In June 2007, he applied the Page 69 Test to his acclaimed debut novel, God Is Dead. More recently, he shared some thoughts with My Book, The Movie on the cast should the book be adapted for the movies.
Last year, Sarah Woehler Michaud interviewed Currie for Bookslut. The opening exchanges from the interview:
What compelled you to write a book such as God Is Dead? If I can recall, there is a very famous philosopher who coined the term.
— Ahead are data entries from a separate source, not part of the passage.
Computed values

amorphous SiO2 with 4.1 OH per nm², reaction Mo(CO)6 → Mo(CO)5* + CO at a full inhibitor layer of methanesulfonic acid (bound by MeSO3H + OH* → CH3SO3* + H2O; 3.4 per nm²), 1.45 nm² cell, gas at 10 Pa
functional: transition-state theory on optB88-vdW//r2SCAN+rVV10
remark: not checked against measurements; one patch of a glass that a learned potential made; the slab has a lower form; with estimated vibrations
log10 of the net rate per site in s⁻¹, ignoring competing reactions (150 °C): -15.7
log10 of the net rate per site in s⁻¹, ignoring competing reactions (250 °C): -12.8
log10 of the net rate per site in s⁻¹, ignoring competing reactions (350 °C): -10.8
Simulation summary

## Ti2RuSi2 in P4/mbm, (100) surface, 9.2 Å film
DFT-HSE06 results
density of states within about 0.2 eV of the Fermi energy: 0.418 states/eV per atom

## Au<sub>2</sub>GeBi<sub>2</sub> in P-1
SevenNet-l3i5 (machine-learned potential) results
G<sub>H</sub>: 8.05 GPa
Hill-averaged Young's modulus: 23.02 GPa
VRH Poisson's ratio: 0.430
aggregate compressional wave velocity V<sub>P</sub>: 2.345 km/s
transverse acoustic velocity v<sub>T</sub> in polycrystalline form: 0.823 km/s
θ<sub>D</sub> from the mean sound velocity: 95.62 K

## InPd<sub>5</sub>Ge in P4/mmm
r²SCAN-L results
density of states within about 0.4 eV of the Fermi energy: 0.379 states/eV per atom

## beta-cobalt(II) pyroarsenate, (110) slab, 14.9 Å film
HLE16 results
magnetic moment per atom: 0.55 Bohr magnetons per atom

## BaCoAuP in P4/nmm, (100) surface, 5.7 Å film
BEEF-vdW results
remark: doubtful: it includes the strain energy of another functional's geometry
surface formation energy: 0.83 J m-2

## CoHfSi in P4/nmm, (100) slab, 11.1 Å film
HISS results
calculated band-gap energy: 0.00 eV

## AgAu<sub>2</sub>Pd<sub>5</sub> in Pbam, neutral V<sub>Pd</sub> defect (site 2 of 3), 32-atom cell
DFT-HSE06 results
density of states within about 0.4 eV of the Fermi energy: 0.571 states/eV per atom

## Au<sub>2</sub>Zr, film, in (110) orientation,, about 10 Å thick
vdW-DF-cx results
density of states within about 0.2 eV of the Fermi energy: 0.494 states/eV per atom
## CrAl (Pm-3m, no. 221)
LDA+SOC results
remark: not the ground state
total magnetic moment per atom: 1.29 μB per atom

Calculations on tetragonal CeRh2P2 (100) (space group P4/nmm) (6.2-Å-thick slab) with WC yield a N(E) within ~0.2 eV of EF of 1.329 states/eV per atom.
With DFT (PBEsol), we obtain for monoclinic Bi3SbSe2Te4 (010) (space group Cm) (8.6-Å-thick slab) an electron affinity χ of 4.28 eV.
With PBE+D3(BJ), we obtain for trigonal TaWS4 (space group P-3m1) a N(E) within ~0.4 eV of EF of 0.319 states/eV per atom.
Calculations on NaC (space group Immm) with DFT (PBE) yield a GH of 15.20 GPa and an isotropic Young's modulus in the Voigt–Reuss–Hill (VRH) scheme of 38.90 GPa.
With DFT (PBEsol), we obtain for Hf_Ta in tetragonal Ti2TaNbRu4 (space group P4/mmm) (1/4 substitution) a unit cell dimension a of 4.384 Å, a cell parameter along the c axis of 6.199 Å, a mean distance between the dopant and its 8 nearest neighbours of 2.708 Å and a change in average atomic volume of 0.443 %.
With DFT (PBE), we obtain for a (001) slab of YSb (thickness ~9 Å, Lu replacing the outermost Y atoms) a theoretical band-gap energy of 0.00 eV.
Calculations on tetragonal ZrO2 (100) (21.7-Å-thick slab) with r2SCAN meta-GGA yield an electron affinity χ of 2.00 eV. Experiment gives ZrO2 (phase not stated) an electron affinity of 2.07 eV.
Calculations on monoclinic Cs4SnGeI11Cl (space group Cm) with r²SCAN+D3(BJ)-ATM yield a theoretical band-gap energy of 0.15 eV.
Simulation summary

compound, symmetry, system, measured, theory, remark, result
AsCaMg₂N, P4/mmm, -, -, PBEsol, -, bulk elastic modulus 80 GPa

The simple and probably most honest answer is that it was what I needed to be writing at the time. Which sounds sort of mystical, and consequently a little suspect, but it’s true. I was at a point in my growth as a writer where I was really exulting in the absolute freedom that fiction (as opposed to reportage or creative nonfiction) allows. My brain was popping with all these crazy, improbable ideas, and I had a blast trying to string them all together in the same book. I wanted to recreate the experience of wanting to read a book over and over. And of course Nietzsche said famously “God is dead,” but my book is much more in the spirit of a line from The Brothers Karamazov: “If God is dead, then everything is permitted.” Now that’s a fun premise to work from. How has the path you’ve taken led you to where you stand today?
Completely by accident. Okay, no, that’s not entirely true. But there were definitely substantial detours. After high school I spent only a semester in undergrad studies, then came home and floundered about for a while, drinking a lot and not thinking too much about anything, least of all my future. It’s easy to do in your early twenties, I guess, with your life stretching to the horizon and beyond.
I worked and traveled a bit. At first I worked crap jobs because I was sort of lazy and without much ambition. As I got more serious about writing I continued working crap jobs to protect my writing time and energy. Though I never believed I’d have a chance to call my writing a career, in the sense of making a living from writing fiction. I think I had some vague idea of parlaying good publishing credits into a teaching job somewhere, kind of circumventing my lack of credentials.